Let God’s Approval Save You from Fear
By Rick Warren
“Am I now trying to win the approval of human beings, or of God? Or am I trying to please people? If I were still trying to please people, I would not be a servant of Christ” (Galatians 1:10 NIV).
Advertising manipulates us all the time: “Buy this product, or you’ll miss out on life!” or “You’d be a fool not to take advantage of this sale!” Have you ever bought something you didn’t want or need just because you were afraid you might look foolish? Have you ever had someone in a grocery store offer you a little piece of food on a toothpick? And you really didn’t like the food, but you bought some anyway?

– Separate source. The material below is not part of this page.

Within ML-r²SCAN, BiPr2LaO4I4 (space group #6) is found to have a r2SCAN electronic dielectric constant of 4.85.
Within ML-r2SCAN and r2SCAN+rVV10, K2N4O3 (space group #38) is found to have an ε_inf of 2.49.
Within ML-HSE06, Sr6Y2B4W3O24 (space group R-3m) is found to have an ε_inf of 3.59.
SnInSiN3 (space group #173) was studied in ML-r²SCAN, where its r2SCAN electronic dielectric constant equals 6.68.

The fear of rejection allows others to manipulate us; it causes us hurt in many other ways. The fear of rejection pressures us to conform to peer pressure. We tend to walk like other people, talk like other people, act like other people, dress like other people. Why?

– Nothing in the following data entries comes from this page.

tetragonal FISr (#129) by ML-r2SCAN+rVV10 => hole mass (in the ab plane) 1.14 m_e
monoclinic Bi<sub>5</sub>Ca<sub>6</sub>Sb (#12) by ML-r2SCAN+rVV10 => transverse sound speed 1.80 km/s
triclinic Ag<sub>2</sub>F<sub>6</sub>NiPd (#2) by ML-r2SCAN+U => distance to the next valence band of its spin 0.070 eV
film of Fm-3m Mg<sub>2</sub>Si(110) on R-3m BaSiF<sub>6</sub>(11-20) by ML-r2SCAN+rVV10 => shortest distance across 2.13 Å
monoclinic AgAu<sub>2</sub>Rh<sub>6</sub> (#12) by ML-r2SCAN meta-GGA => cohesive energy with spin-orbit coupling 4.50 eV/atom
trigonal Ag<sub>2</sub>Al<sub>4</sub>CrMg<sub>10</sub>Zr<sub>6</sub> (#143) by ML-r2SCAN meta-GGA => universal anisotropy index 0.41
LaScO3 (R-3) by ML-DD-r2SCANH with spin-orbit coupling => excess of the least direct gap over the band gap by DD-r2SCANH 0.081 eV
monoclinic LiScTe<sub>2</sub> (#4) by ML-HSE06 hybrid DFT => birefringence 0.210
orthorhombic CuGa<sub>2</sub>RuTi<sub>2</sub>Y<sub>3</sub> (#38) by ML-r2SCAN meta-GGA => resistivity times mean free path along best axis 15.3 ×10⁻¹⁶ Ω m²
triclinic ordered BiSb<sub>0.5</sub>As<sub>0.5</sub> (#2) by ML-r2SCAN+rVV10 and r2SCAN => elastic constant (C33) 54 GPa
rhombohedral Ba<sub>4</sub>CoO<sub>6</sub> (#167) by ML-r2SCAN+U => transverse sound speed 2.52 km/s
monoclinic (C<sub>12</sub>H<sub>10</sub>O<sub>4</sub>N<sub>2</sub>)Cl<sub>2</sub> (#5) by ML-r2SCAN+rVV10 shifted to the HSE06 gap => birefringence at long wavelengths 0.35
Mg2As2O7 (P-1), As vacancy, in the growth that favours it most by ML-r2SCAN with HSE06 band edges (remark: further charges may be stable) => formation energy with Fermi level at valence band top (charge 0) 6.31 eV
monoclinic Ag<sub>5</sub>F<sub>12</sub>Pd<sub>2</sub> (#12) by ML-r2SCAN+U shifted to the HSE06 gap => predicted onset above band gap 0.062 eV
monoclinic Gd<sub>2</sub>Hg<sub>2</sub>MgPd<sub>8</sub>Sn<sub>2</sub> (#12) by ML-r2SCAN meta-GGA => Young's modulus 80 GPa
Dy2Zr2O7 (Fd-3m), at 300 K by ML-r2SCAN meta-GGA => frequency below which heat is carried (90%) 307 cm-1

We don’t want to be rejected.
It keeps us from speaking the truth. Why do people lie? Why do people shade the truth? Because they’re afraid if they tell the truth, you won’t accept them.

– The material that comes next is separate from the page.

ML-r2SCAN predicts that amorphous Mg-Si-Al-O (cation ratio Mg:Si:Al = 62:30:8) (remark: a learned potential made the glass) has a ΔE$_{form}$ of -2.9 eV/atom.
ML-r2SCAN gives amorphous Si$_{29.9}$Ta$_{3.6}$Al$_{2.5}$O$_{46.7}$N$_{17.3}$ (remark: a learned potential made the glass) a ΔE$_{form}$ of -2.3 eV/atom.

Fear of rejection also silences our sharing about Christ. Sometimes silence isn’t golden; it’s just plain wrong! We don’t share our faith because we’re worried about the approval of others.
How do you overcome the fear of rejection? You need a new perspective!
You start by putting God first. Then you consider the opinions of others in a proper way. In other words, don’t overvalue what they say.
In Galatians 1:10, Paul writes, “Am I now trying to win the approval of human beings, or of God? If I were still trying to please people, I would not be a servant of Christ” (NIV). Paul says his goal in life is to please God, not people. He says I have a choice. I can choose whether I’m going to live for the applause of God or the applause of people. You can’t seek the approval of both at the same time.
The way to overcome the fear of rejection is to live your life for an audience of one. What God thinks of you — and his unconditional love for you — if more important than any one else’s opinion about you.
Talk It Over
- What’s the difference between being affected by people’s opinions and being directed by their opinions?
- Whom would you say you’re trying to please on a daily basis? God? Your co-workers? Your spouse? Your friends?
- How much more of your potential do you think you could reach if you sought the approval of God and no one else?